Last week, I was unexpectedly offered a job in Northern California. I didn’t expect to be considering it so seriously, yet here I am.
Almost a decade ago, after spending three years in a small town close to this new opportunity, I moved back to the east coast. Over the years, I’ve flirted with the idea of returning many times. The difficulty with living there is the same as it has always been: while I fiercely love that area of the country, the people I love most in the world – the people with whom it is critical to share meals and laughter on a regular basis, the people whose children I need to know – are all on the east coast. I am extremely fortunate to have a support network that is wide, deep, and filled with love and respect. It is a source of great strength and joy in my life, and it is difficult to put distance between myself and that network, even though I know that distance will not hurt it substantially.
Despite that, I have felt this pull. So is this the moment that I take this chance and answer for myself the question of living in that beautiful area once more? For some people, the answer would be simple; for me, it is layered.
As I consider that, I consider the larger idea of timing. It’s amazing how things come together when they need to. For years, I had wanted to spend a month in Paris. For some reason, I always pictured it exactly as that: a month in Paris, no more and no less. Theoretically, I could have chosen to take that trip at any point in the last dozen years or so, with few exceptions. Yet I chose it this spring, in my mid-30s, long past the age of backpacking and aimlessness. In hindsight, that makes sense for so many reasons, which I’ll go into in future posts; the most salient one is that the trip was not meant to be frivolous. I did not realize how much I had to learn about my adult self until I had the chance to walk those lovely French streets.
I returned to the United States changed; I feel more confident and more settled in my heart. Timing had everything to do with that. I have a thousand dreams; they sit on a shelf, labeled like boxes of photographs, waiting to be taken down and explored. I chose the dream of Paris, at this point in my life, for reasons that I couldn’t have understood when I decided to go.

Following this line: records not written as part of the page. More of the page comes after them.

Simulation summary

formula	space group	system	method	result	expt.
L10 NbIr	-	(110) plane strained biaxially by +0.8%	DFT-r2SCAN	lattice parameter a 2.858 Å; c 3.902 Å; D_calc 14.86 g/cc; average nearest-neighbor distance 2.795 Å; smallest first-neighbour distance of niobium 2.795 Å; distance from Nb to its farthest first-shell neighbor 2.858 Å	unstrained NbIr (L1_0, P4/mmm): density = 15.2 g/cm³; unstrained NbIr (P4/mmm): a = 2.85, c = 3.861 Å (diffraction)
CsLiSnBr4Cl2	C2	(001) plane strained biaxially by -3%	DFT-HSE06	lattice parameter a 6.616 Å; b-axis length 11.64 Å; c 8.255 Å; D_calc 3.394 g/cc; average nearest-neighbor distance 2.637 Å; smallest first-neighbour distance of bromine 2.603 Å	-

Crystal  System  Theory  Remark  Result
amorphous SiO2 with 4.1 Si-CH3 per nm²  etch step (*O)3Si(CH3) + HF(g) + H2O(g) → (*O)2SiF(CH3) + *OH + H2O(g) (HF breaking the Si-O back bond, with H2O as the proton's relay), at the Si that starts bonded to O at 1.62, O at 1.64, O at 1.67 and C at 1.85 Å, whose 1.62 Å bond breaks, 1.45 nm² cell  r2SCAN+rVV10  one patch of a glass that a learned potential made; one site of one small amorphous model; charges from the smooth valence density  transition-state Bader charge q of the reacting silicon atom 3.12 e; transition-state Bader charge q of the reacting fluorine atom -0.84 e
amorphous Si3N4 with 4.3 NH2 and 4.3 NH per 100 Å² of surface  reaction MeSO3H → O3SMe* + H* (by O-H scission, opening one of the surface's Si-N bonds; MeSO3H = methanesulfonic acid), 1.16 nm² of surface per supercell  r2SCAN+rVV10  one patch of a glass that a learned potential made; the slab has a lower form  transition-state Bader charge of the reacting Si atom 3.18 e; transition-state Bader charge of the reacting N atom -1.58 e; transition-state Bader charge of the reacting O atom -1.52 e; transition-state Bader charge of the reacting H atom 0.38 e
Calculated properties

- InGaSeS2 (Cc), (100) surface: DFT-r2SCAN surface energy 0.30 J/m²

CrMoSi2(001) surface (No. 4), film 4.7 angstroms in thickness | LDA | net spin moment: 0.01 Bohr magnetons per atom
CaCu5-type Ni5Y | PBEsol | net spin moment: 0.25 Bohr magnetons per atom
C2Fe3 (No. 139) | PBEsol | net spin moment: 0.78 Bohr magnetons per atom
Rh2CoNiAl4 (P4/mmm) | PBE | net spin moment: 0.02 Bohr magnetons per atom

When substitutional Mo on the Cu site (site 1 of 2) in famatinite-type Cu3SbSe4 (6.67% Mo) is calculated with HSE, the electronic density of states near the Fermi level (within about 0.4 eV) is 0.198 states/eV per atom.

When a (100)-cut slab of Cu5Zn2Al (about 7 Å thick ({110} on the underlying tetragonal axes), with Ga for the outermost Al) is calculated with HSE, the theoretical Eg is 0.00 eV.

We ran PBEsol+DMFT on the tetragonal MnIr4(001) surface [I4/m] (5.7 Å film) (remark: not the ground state) and found that its highest long-lived on-site d-electron moment in the paramagnetic (PM) phase is 3.793 Bohr magnetons and its largest equal-time local magnetic moment of any d shell is 3.915 Bohr magnetons.

When a (100) film of Ti2Pt2In (about 7 Å thick (on the ordered crystal's own axes)) is calculated with GGA-PBEsol, the lattice parameter a is 3.105 Å, the unit-cell parameter b is 7.352 Å, the average nearest-neighbor distance is 2.622 Å and the height difference Δz between the highest and lowest atoms is 5.565 Å.

We ran optPBE-vdW on the (010) surface of CaMg2Rh [Pnma] (11.7 Å film) (remark: doubtful) and found that its electronic density of states near the Fermi level (within about 0.2 eV) is 0.461 states/eV per atom.

When the rhombohedral Au2CuZn4(0001) surface [R-3m] (20.4 Å film) is calculated with HSEsol, the theoretical Eg is 0.00 eV.

We ran HSE on the rhombohedral barium zirconate(11-20) surface [R-3c] (8.9 Å film) and found that its average nearest-neighbor distance is 2.144 Å, its extent of the slab's atomic coordinates along the surface normal is 8.005 Å and its shortest interatomic distance is 1.908 Å.

When the tetragonal K2HgGeSe4(100) surface [I-42m] (11.9 Å film) is calculated with GGA-PBEsol, the E_vac − E_CBM is 3.91 eV.

When substitutional Se on the N site (next to 2 Nb and 4 Zr) in tetragonal Zr2TiNb2N5 [I4mm] (1 in 25) is calculated with GGA-PBEsol, the electronic density of states near the Fermi level (within about 0.4 eV) is 0.423 states/eV per atom.

When SnBi2As2S7 [Cm] is calculated with GGA-PBEsol, the average distance d_avg from Bi to the 6 nearest atoms is 2.888 Å and the average distance d_avg from As to the 6 nearest atoms is 2.592 Å.

We ran GGA-PBEsol on a neutral Hf-site vacancy (site 1 of 2) in monoclinic Hf3Zr2CN4 [C2/m] (30-atom cell) and found that its electronic density of states near the Fermi level (within about 0.4 eV) is 0.235 states/eV per atom.

We ran WC on the (11-20) surface of PtFeO2 [R-3m] (6.9 Å film) and found that its net magnetization is 0.89 Bohr magnetons per atom.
DFT results

Within PET-OMat-S+D3(BJ) (machine-learned potential), a 2D sheet of Cu2Te4BrCl (remark: doubtful: it relaxed to a cell whose proportions differ from the given one's by over 8%) is found to have an energy of mixing from CuTe2Cl and CuTe2Br as such sheets of 0.365 meV/atom.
At the HSE06 (partly with r2SCAN force constants) + T-matrix and Boltzmann transport level, Ga on the C site in 4H-silicon carbide (4H structure, defect on C_h with net charge +1 and 2 unpaired electrons, carrier scattering not included, 1e20 defects per cm³, mean over crystal directions) (remark: the same calculation in r2SCAN missed its lab check on dopants that give free carriers; leaves out scattering by the defect's spin or reorientation; from a small supercell, whose images affect the defect strongly) shows a κ_L (300 K, defect mass perturbation only) of 218 W m⁻¹ K⁻¹.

L12 ZrRh₃ [Pm3̄m] (biaxially strained by +3.6% in the (111) plane, cell otherwise fixed) was studied in HSE03 (remark: without LO-TO splitting), where its top zone-centre optical mode equals 192 cm-1.
Within MACE-MPA-0+D3(BJ) (machine-learned potential), alpha-Sb₂Te₃ ([11̄00]–[112̄0] shear strain: +1.2%) (remark: without LO-TO splitting) is found to have a top zone-centre optical mode of 174 cm-1. In experiments on unstrained Sb2Te3 (rhombohedral, R-3m), the highest zone-centre phonon is 165 cm⁻¹ (Raman spectroscopy).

| Formula | Space group | Method | Distance to the next valence band [eV] |
|---|---|---|---|
| Sc₂Te₂S₂O₁₃ | P1̄ | r2SCAN | 0.03 |
| PbAl2O4 | Ama2 | r2SCAN | 0.07 |
| LiClO₄·H₂O | C2/c | r2SCAN | 0.00 |
| SrPtBr6 | C2/c | r²SCAN+rVV10 | 0.03 |
| Pa2O2Se2S | R-3m | r²SCAN+rVV10 | 0.00 |
| Sr(HF2)2 | Fddd | r2SCAN | 0.00 |
| lithium thallium protactinium sulfide LiTl₂PaS₄ | P2/m | r²SCAN+rVV10 | 0.54 |
| intermetallic ScTaPd₂Sn₂ | Pmn2₁ | r2SCAN | 0.00 |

Simulation summary

Cu$_{9}$ScCa$_{2}$(100) surface (space group C2/m), 4.1-Å-thick slab by vdW-DF2 => WF 3.65 eV
Tl2HSBr, (100) film, about 12 Å thick (on the ordered crystal's own axes) by DFT-r2SCAN => electron affinity (EA) 2.77 eV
| compound | space group | method | compression modulus [GPa] |
|---|---|---|---|
| La8Ge5Sb | I-4, #82 | r2SCAN | 52 |
| BaCaCu2Si2 | P-3m1 | r2SCAN | 62 |
| Y2Pd4Ga3Sn | P-4m2 | r2SCAN | 114 |
| sodium barium oxide (NaBa2O) | Cmme, #67 | r²SCAN+rVV10 | 11 |
| Y-Au-Al compound Y2Au6Al | P-3m1, #164 | r2SCAN | 113 |
| Heusler Pd2MnAl | Fm-3m, #225 | r2SCAN | 155 |
| La2Be2GeO7 | P-421m | r2SCAN | 152 |
| SrAu5 | P6/mmm | r2SCAN | 103 |
| AsTeSe2 | P1, #1 | r²SCAN+rVV10 | 9 |
| La-Mg-Sn compound LaMg3Sn2 | C2/m, #12 | r2SCAN | 50 |
| YScO2S | P21/m | r2SCAN | 82 |
| Sc-Ru-Pt compound Sc4RuPt2 | R-3m, #166 | r2SCAN | 122 |
| Gd2SiO4Te | Pbcm, #57 | r2SCAN | 119 |
| titanium tantalum oxide (TiTa2O6) | C2/m, #12 | r²SCAN+U | 237 |
| CaVSi4O11 | Pna21, #33 | r²SCAN+U | 43 |
| Co-Ni-Pt compound CoNiPt2 | P4/mmm, #123 | r2SCAN | 228 |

Computed values

Within PBEsol, a scandium substitutional on titanium (ScTi) (site 2 of 2) in tetragonal Ti<sub>2</sub>Ir<sub>2</sub>Co<sub>2</sub>ZnGa (P-4m2) (1 of 8 replaced) is found to have an a of 4.213 angstrom, a c-axis length of 5.928 angstrom, an average distance from the dopant site to its 8 nearest neighbors of 2.626 angstrom and a ΔV/V (per-atom volumes) of 0.654 %.
Within PBEsol, Zn substituting for Ca in Ca2Ta2O7 (Fd-3m) (1 in 8) is found to have an a of 10.39 angstrom, an average distance from the dopant site to its 2 nearest neighbors of 1.879 angstrom and a ΔV/V (per-atom volumes) of -0.667 %.
Within r2SCAN, tetragonal Ti<sub>4</sub>PdS<sub>8</sub> (I-4m2) is found to have an a of 7.085 angstrom, a c-axis length of 10.01 angstrom, a ρ<sub>calc</sub> of 3.665 g/cc, a mean distance to the closest neighbouring atom of 2.385 angstrom and a minimum nearest-neighbour distance of 2.312 angstrom.
A hafnium substitutional on zirconium (HfZr) in monoclinic MgLa<sub>2</sub>ZrO<sub>6</sub> (P2<sub>1</sub>/c) (1 of 4 replaced) was studied in r2SCAN, where its a equals 5.669 angstrom, its b equals 5.778 angstrom, its c-axis length equals 9.851 angstrom, its average distance from the dopant site to its 6 nearest neighbors equals 2.080 angstrom and its ΔV/V (per-atom volumes) equals -0.214 %.
An indium substitutional on hafnium (InHf) in CdI2-type HfSe<sub>2</sub> (25% In doping) was studied in r2SCAN+D3(BJ), where its a equals 3.786 angstrom, its c-axis length equals 6.106 angstrom, its average distance from the dopant site to its 6 nearest neighbors equals 2.741 angstrom and its ΔV/V (per-atom volumes) equals 0.072 %.
Within r2SCAN, cubic V<sub>2</sub>CrMn (Fm-3m) is found to have an a of 5.749 angstrom.
An aluminum substitutional on tin (AlSn) (site 2 of 2) in trigonal Zr<sub>2</sub>Sn<sub>3</sub>S<sub>10</sub> (P-3m1) (1 of 9 replaced) was studied in r2SCAN+D3(BJ), where its a equals 3.660 angstrom, its c-axis length equals 28.88 angstrom, its average distance from the dopant site to its 6 nearest neighbors equals 2.447 angstrom and its ΔV/V (per-atom volumes) equals -2.398 %.
Within r2SCAN, a selenium substitutional on nitrogen (SeN) (site 2 of 2) in β-Ta<sub>2</sub>N (1 of 9 replaced) is found to have an a of 5.376 angstrom, a c-axis length of 5.005 angstrom, an average distance from the dopant site to its 6 nearest neighbors of 2.448 angstrom and a ΔV/V (per-atom volumes) of 4.806 %.
Within r2SCAN, trigonal Cd<sub>9</sub>Al<sub>2</sub>Zn<sub>13</sub>O<sub>24</sub> (P31m) (middle dopant pair) is found to have an a of 5.750 angstrom, a c-axis length of 22.26 angstrom and a shortest Al···Al pair distance d<sub>min</sub> of 5.056 angstrom.
Within r2SCAN, a germanium substitutional on nickel (GeNi) in Cu3Au-type MnNi<sub>3</sub> (1 of 24 replaced) is found to have an a of 3.559 angstrom, an average distance from the dopant site to its 12 nearest neighbors of 2.542 angstrom and a ΔV/V (per-atom volumes) of 0.956 %.
Ir substituting for Co in hexagonal MnCoGe (P63/mmc) (1 in 12) was studied in r2SCAN, where its a equals 4.088 angstrom, its c-axis length equals 5.359 angstrom, its average distance from the dopant site to its 11 nearest neighbors equals 2.657 angstrom and its ΔV/V (per-atom volumes) equals 1.603 %.
Within r2SCAN, tetragonal CdHgZn<sub>2</sub>Te<sub>4</sub> (P-4m2) is found to have an a of 4.467 angstrom and a c-axis length of 12.75 angstrom.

orthorhombic SiSe (silicon monoselenide) (space group Cmc2_1, no. 36) | DD-r²SCANH with spin-orbit coupling | calculated band-gap energy: 1.20 eV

DFT results

TiNb5 [Cmmm] by r²SCAN (remark: without LO-TO splitting) -> highest-frequency Γ mode without LO–TO splitting 220 1/cm
CoCuSn8 [C222] by SevenNet-l3i5 (machine-learned potential) (remark: without LO-TO splitting) -> highest-frequency Γ mode without LO–TO splitting 152 1/cm
Ba2LaNbO6 [R-3], +1.6% biaxial strain in the (0001) plane by r²SCAN (remark: without LO-TO splitting) -> highest-frequency Γ mode without LO–TO splitting 745 1/cm
cubic titanium trialuminide, strained +4.5% in shear between [110] and [001] by EAM (force field) (remark: without LO-TO splitting) -> highest-frequency Γ mode without LO–TO splitting 414 1/cm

* Ta4InGeN2 (space group P-6m2): PET-OMat-S (machine-learned potential) C44 104.8 GPa, Voigt-Reuss-Hill Poisson ratio ν_VRH 0.302, longitudinal sound speed in the polycrystalline material 4.439 km/s, vt (polycrystal) 2.364 km/s, elastic-constant Debye temperature TD 318.7 K
* InAsO2 (space group R-3m), with the lattice vectors of InScO2: DFT-LDA (remark: without LO-TO splitting) highest-frequency Γ mode without LO–TO splitting 564 cm-1
* TaPd2Zn (space group P4/mmm): GGA-PBEsol lowest ω_opt(Γ) (< 0 if imaginary) 115.8 cm-1, ρph(300 K) in the ab plane 10.97 μΩ cm, phonon-limited electrical resistivity ρc at 300 K 9.944 μΩ cm, electron-phonon coupling strength λ 0.290, electron mean free path λ (300 K) 10.61 nm
* Y2HfIn2 (space group Immm): HSE computed bandgap energy 0.00 eV
* Fe5Ga (space group Cmmm), -1.6% (001) biaxial strain: MS-PBEl near-Fermi-level density of states (DOS, window half-width ≈ 0.2 eV) 0.612 states/eV per atom, DOS spin polarization near EF -20.43 %, largest atomic spin magnetic moment 2.552 μ_B
* Ag2AlBO4 (space group I-4): DFT-LDA electron effective mass m* 0.39 m₀
* KLi2P (space group R-3m): PET-OMAD-S+D3(BJ) (machine-learned potential) E_f -0.59 eV per atom
* Rh (space group P63/mmc), +1% biaxial strain in the (0001) plane: PET-OMat-S (machine-learned potential) volume 14.2 Å³ per atom; vs observed: unstrained Rh (Fm-3m): volume = 13.75 Å³/atom (diffraction)
* Mg3V2O8 (space group Cmce), +1.5% biaxial strain in the (100) plane, other dimensions held: r2SCAN+rVV10 energy difference ΔE with respect to the unstrained lattice 4.581 meV per atom, mean in-plane stress (negative in compression) 4.372 GPa
* HfCo2Si2 (space group I4/mmm): GGA-PBEsol computed bandgap energy 0.00 eV
* PS (space group C2/c): rVV10 (remark: without LO-TO splitting) highest-frequency Γ mode without LO–TO splitting 436 cm-1
* stannite-type copper cobalt tin sulphide: MGGAC (remark: not the ground state) largest atomic spin magnetic moment 2.460 μ_B
* hcp cobalt metal, +1.5% shear, axes [1-100] and [0001]: AM05 magnetization M 1.61 μB per atom; vs observed: unstrained Co (P63/mmc): saturation moment per atom = 1.7 μB (0 K)
* Nb8Ag (space group I4/mmm): GFN1-xTB (tight binding) (remark: without LO-TO splitting) highest-frequency Γ mode without LO–TO splitting 206 cm-1
* MnCo2Pd (space group P4mm), 9 GPa: r2SCAN+rVV10 volume 12.1 Å³ per atom
* Sn4TiS4Se6 (space group P3m1), 4 GPa: MGGAC computed minimum direct energy gap 0.646 eV
* LiNbPtHg (space group F-43m): GGA-PBEsol computed bandgap energy 0.78 eV
* HfTaNbIr (space group F-43m): r²SCAN E_f -0.47 eV per atom
* HgBi2F8 (space group C2/m): GGA-PBEsol volume 15.4 Å³ per atom
* RuAsO4 (space group I41md): r²SCAN volume 10.1 Å³ per atom
* ZrTa2Ti3 (space group P4/mmm): PBEsol+DMFT largest long-lived d-shell local moment in the paramagnetic state 0.283 μ_B, maximum equal-time d-shell moment 1.655 μ_B, ratio of the quasiparticle effective mass to the band mass 1.137
* LaPd2In (space group R-3m): PET-OMAD-S (machine-learned potential) (remark: without LO-TO splitting) highest-frequency Γ mode without LO–TO splitting 169 cm-1
* BaCa2Br6 (space group P-31m), uniaxially strained by +2.4% along [0001]: HSE06+BSE binding energy of the first direct exciton 0.816 eV, lowest bright exciton energy 5.139 eV, refractive index at 589 nm including excitonic effects 1.909
* ZrPdP (space group P-62m): HSE near-Fermi-level density of states (DOS, window half-width ≈ 0.2 eV) 0.566 states/eV per atom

## Sc<sub>3</sub>Se<sub>2</sub>Te<sub>2</sub> (space group #12)
r2SCAN results
mean distance from the Te site to its 5 nearest neighbours: 2.952 Å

Simulation summary

| compound | space group | functional | ΔHf [eV atom⁻¹] |
|---|---|---|---|
| BaCd2S3 | Immm | PET-OMat-S (machine-learned potential) | -0.97 |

Ti2Cl3I2Br in Pm by PBE+D2 -> magnetization M 0.0 μ_B/atom
rutile tin(IV) oxide in P42/mnm by PBE -> formation energy -1.6 eV per atom [measured: formation enthalpy -138.8 kcal/mol (rutile)]
MoNi3 in Pmmn, (100) facet, 4.1 Å thick by LDA -> density of states within about 0.2 eV of the Fermi energy 0.797 states/eV per atom
hafnium(IV) silicate (HfSiO4) in Cmmm, (010) facet, 13.0 Å thick by PW91 -> electron affinity (EA) 5.7 eV
Li4RhH4 in I4/m by PBEsol -> density of states within about 0.2 eV of the Fermi energy 0.137 states/eV per atom
H2P2ZrO6 in P-3m1, 2D sheet, 2 ML by LDA -> calculated electronic band gap 4.3 eV
TlGaSSe, Tl-site Cd (Cd_Tl) in a sheet, Cd doping level: 11.1% by PBEsol (remark: doubtful) -> work function Φ 5.4 eV
InGaSeTe in P3m1, sheet, 3 layers by PET-MAD-S 1.6+D3(BJ) (machine-learned potential) -> cleaving energy 0.3 J m-2
InAlGaN3 in Cm by PBE -> mean interatomic distance between gallium and its 4 nearest neighbouring atoms 1.999 Å, mean interatomic distance between aluminum and its 4 nearest neighbouring atoms 1.929 Å
AlGa4AsSb4 in Cm by r²SCAN -> hole eff. mass (directional harmonic avg.) 0.095 m_0, excess enthalpy over a mechanical mixture of Cm Ga5AsSb4 and Cm Al5AsSb4 8.713 meV per atom
ordered TiSi0.5Ge0.5 in C2/m, neutral Ti-on-Ge antisite defect (Ti_Ge), +2.4% biaxial strain in the (001) plane of the ordered structure, 36-atom supercell, referenced to the pure elements by PBE -> ΔE_f -0.2 eV
RhCo in P-6m2 by SevenNet-0 (machine-learned potential) -> V/N 13 Å³/atom
ditantalum pentoxide (Ta2O5) in Cmmm, (010) facet, 13.1 Å thick by PBE -> γ_surf 0.6 J m-2
titanium monoaluminide (TiAl) in C2/m, (010) facet, 10.2 Å thick by PBE (remark: doubtful: it includes the strain energy of another functional's geometry) -> γ_surf 1.9 J m-2
ordered Hf0.25Zr0.75Se2 in C222 by HSE06 -> calculated electronic band gap 0.6 eV
NaAlSi in P4/nmm, neutral Na-on-Al antisite defect (Na_Al), supercell size: 24 atoms, reference: pure elements by LDA (remark: doubtful: it includes the strain energy of another functional's geometry) -> ΔE_f 1.3 eV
First-principles data

the transition state of the gas-phase ligand exchange WCl6 + AlI3 → WCl5I + AlClI2, singlet path | ωB97X-D3(BJ) | magnitude of the imaginary wavenumber: 57 cm^-1 | Hirshfeld fragment charge (first reactant): 0.29 e
cubic Na2CdPb (F-43m), r2SCAN-optimized geometry | LAK + Boltzmann transport with a constant mean free path (remark: the same calculation in r2SCAN missed its lab check) | ordinary Hall coefficient R_0 in the weak-field limit at 295 K (negative for electron-like carriers): -26.5 ×10⁻¹⁰ m³/C
B1 zirconium mononitride, sulfur–vacancy pair moving on the nitrogen sublattice, path: the lowest for long-range travel | PBEsol (remark: a rival form or path lies close; not checked against measurements) | migration energy E_m at ΔV/V_0 = -1.5% (hydrostatic): 4.017 eV | migration energy E_m at ΔV/V_0 = +1.5% (hydrostatic): 3.823 eV | migration energy at -2% biaxial strain in the (001) plane for the most favorable orientation: 3.683 eV | migration energy at +2% biaxial strain in the (001) plane for the most favorable orientation: 3.088 eV | diffusion barrier for the most favourable orientation under uniaxial [100] loading, strain -1%: 3.691 eV | diffusion barrier for the most favourable orientation under uniaxial [100] loading, strain +1%: 3.736 eV
GaN(0001), with three Cl for every four top Ga atoms, etch step *GaCl2 + *N + HF(g) + HF(g) → *GaCl2-F + *N-H + HF(g) (HF splitting its H-F bond over GaCl2 and N, with a second HF as the proton's relay), 1.05 nm² supercell | r2SCAN+rVV10 (remark: other bonds change too; the polar slab has an unscreened field; the saddle covers only a later part of the step) | ZPE(TS) − ZPE(adsorbed state): -0.04 eV | ZPVE correction to the saddle-point energy relative to isolated reactants: 0.04 eV
hydroxylated monoclinic HfO2(-111), with 2.3 terminal OH and 2.3 bridging OH per nm², band of the torsion of CH3 bonded to Si (one mode per cell) at the reacting site after the step O-H* + SiMe2(NMe2)2 → O-SiMe2(NMe2)* + HNMe2, 1.3 nm² cell | r2SCAN+rVV10 (remark: the product may have lower forms; less sure, as it couples to atoms that were held) | contribution of the assigned motion to the band: 66 %
one Nb atom on free-standing monolayer 1T-ZrS2 with one S vacancy in the upper face | rev-vdW-DF2 on r2SCAN+rVV10 geometries (remark: the same calculation in r2SCAN+rVV10 missed its lab check) | adsorption energy at the most stable site, relative to the isolated atom (positive = bound): 5.99 eV | energy at the top of the pass-through barrier, relative to the atom far from the sheet: -4.01 eV | energy change from an adatom on the pristine sheet to the most stable site: -0.21 eV | energy at the top of the pass-through path measured from the adatom state on the pristine monolayer: 1.78 eV
amorphous Si3N4 with surface densities of 4.3 NH2 and 4.3 NH per nm², reaction N-H* + Ru(EtCp)2 → N-Ru(EtCp)* + EtCpH (Ru(EtCp)2 = bis(ethylcyclopentadienyl)ruthenium) at a full inhibitor layer of butyltrihydroxysilane (bound by Si(nBu)(OH)3 + NH2* → SiC4H11O3* + NH3; 3.4 per nm²), less one molecule per cell,, surface cell area 1.16 nm² | r2SCAN+rVV10 (remark: not checked against measurements; its edge-sharing tetrahedra may be unusually reactive; one patch of a glass that a learned potential made; the reference layer relaxed to a lower form; the separated products may be too high; the slab has a lower form) | net reaction energy with reactants and products at infinite separation: 2.35 eV
Al(iPr-amd) adsorbed on Al-terminated θ-CuAl2(001), iPr-amd: N,N'-diisopropylacetamidinate | rev-vdW-DF2 (remark: this method missed its lab check) | E_f (vs. Al(s), CH4(g), NH3(g), H2(g)): 5.17 eV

People make all sorts of decisions in life that are brave and crazy; those are probably the most important ones, really. Sometimes it’s so easy to ask why, yet increasingly often I find myself asking, why not? I’m finding that the answer to that question, if it is grounded in strength – not fear, though that is often present – may be the most important. Why not: that’s the question I’m asking myself about this opportunity in Northern California.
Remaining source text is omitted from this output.